**Task description:**
Decide whether each of these statements agrees with the text on remapping with VRL, answering yes or no and quoting the exact words of the text that settle it. 1. The status of the transform is stable. 2. VRL is an expression-oriented language. 3. In the configurations that include "drop_on_abort", the timezone is set to UTC.

Remap with VRL

Modify your observability data as it passes through your topology using Vector Remap Language (VRL)

status: beta egress: stream state: stateless

Is the recommended transform for parsing, shaping, and transforming data in Vector. It implements the Vector Remap Language (VRL), an expression-oriented language designed for processing observability data (logs and metrics) in a safe and performant manner.

Please refer to the VRL reference when writing VRL scripts.

Configuration

Example configurations

{
  "transforms": {
    "my_transform_id": {
      "type": "remap",
      "inputs": [
        "my-source-or-transform-id"
      ]
    }
  }
}
[transforms.my_transform_id]
type = "remap"
inputs = [ "my-source-or-transform-id" ]
transforms:
  my_transform_id:
    type: remap
    inputs:
      - my-source-or-transform-id
{
  "transforms": {
    "my_transform_id": {
      "type": "remap",
      "inputs": [
        "my-source-or-transform-id"
      ],
      "drop_on_abort": true,
      "file": "./my/program.vrl",
      "files": [
        "['./my/program.vrl', './my/program2.vrl']"
      ],
      "metric_tag_values": "single",
      "source": ". = parse_json!(.message)\n.new_field = \"new value\"\n.status = to_int!(.status)\n.duration = parse_duration!(.duration, \"s\")\n.new_name = del(.old_name)",
      "timezone": "local"
    }
  }
}
[transforms.my_transform_id]
type = "remap"
inputs = [ "my-source-or-transform-id" ]
drop_on_abort = true
file = "./my/program.vrl"

**Records:**
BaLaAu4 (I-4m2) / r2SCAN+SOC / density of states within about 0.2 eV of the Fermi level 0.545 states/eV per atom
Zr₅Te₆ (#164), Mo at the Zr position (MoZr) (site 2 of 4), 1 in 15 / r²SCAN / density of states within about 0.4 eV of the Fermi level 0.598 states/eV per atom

...

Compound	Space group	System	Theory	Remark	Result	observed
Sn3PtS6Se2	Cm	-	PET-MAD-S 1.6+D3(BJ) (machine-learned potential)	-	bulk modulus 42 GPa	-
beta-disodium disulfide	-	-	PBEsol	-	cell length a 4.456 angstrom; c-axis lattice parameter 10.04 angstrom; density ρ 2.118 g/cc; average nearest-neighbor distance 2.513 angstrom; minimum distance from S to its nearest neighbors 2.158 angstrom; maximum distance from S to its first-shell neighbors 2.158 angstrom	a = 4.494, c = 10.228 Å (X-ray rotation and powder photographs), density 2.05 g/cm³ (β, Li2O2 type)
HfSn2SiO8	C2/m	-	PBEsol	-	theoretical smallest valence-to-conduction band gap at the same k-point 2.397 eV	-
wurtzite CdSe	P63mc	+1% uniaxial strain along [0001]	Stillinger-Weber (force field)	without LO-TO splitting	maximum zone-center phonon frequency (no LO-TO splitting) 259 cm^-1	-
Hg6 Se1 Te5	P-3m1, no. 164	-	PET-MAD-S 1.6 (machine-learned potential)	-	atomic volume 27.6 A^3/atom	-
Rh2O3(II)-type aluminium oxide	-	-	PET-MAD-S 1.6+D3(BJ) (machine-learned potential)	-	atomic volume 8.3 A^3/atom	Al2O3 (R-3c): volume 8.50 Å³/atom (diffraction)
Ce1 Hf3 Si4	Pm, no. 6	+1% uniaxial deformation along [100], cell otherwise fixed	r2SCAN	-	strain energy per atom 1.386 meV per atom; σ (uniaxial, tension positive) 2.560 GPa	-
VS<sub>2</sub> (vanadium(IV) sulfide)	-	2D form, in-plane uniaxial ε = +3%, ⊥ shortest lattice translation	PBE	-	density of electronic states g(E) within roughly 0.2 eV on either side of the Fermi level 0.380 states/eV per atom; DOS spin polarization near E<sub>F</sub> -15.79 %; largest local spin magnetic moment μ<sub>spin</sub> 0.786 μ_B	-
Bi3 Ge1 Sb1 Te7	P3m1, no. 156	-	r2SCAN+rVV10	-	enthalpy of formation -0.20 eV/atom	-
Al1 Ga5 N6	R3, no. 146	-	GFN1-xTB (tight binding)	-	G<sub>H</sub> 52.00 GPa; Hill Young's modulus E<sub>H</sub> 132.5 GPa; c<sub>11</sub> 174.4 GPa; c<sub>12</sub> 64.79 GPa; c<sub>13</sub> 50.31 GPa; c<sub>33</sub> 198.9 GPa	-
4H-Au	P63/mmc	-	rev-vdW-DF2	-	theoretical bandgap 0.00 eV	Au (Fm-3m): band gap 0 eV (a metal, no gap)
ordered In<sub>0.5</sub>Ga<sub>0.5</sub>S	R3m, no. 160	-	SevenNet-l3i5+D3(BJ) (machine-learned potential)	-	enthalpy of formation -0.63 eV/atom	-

**Task output:**
1. No: "status: beta"
2. Yes: "an expression-oriented language"
3. No: ""timezone": "local""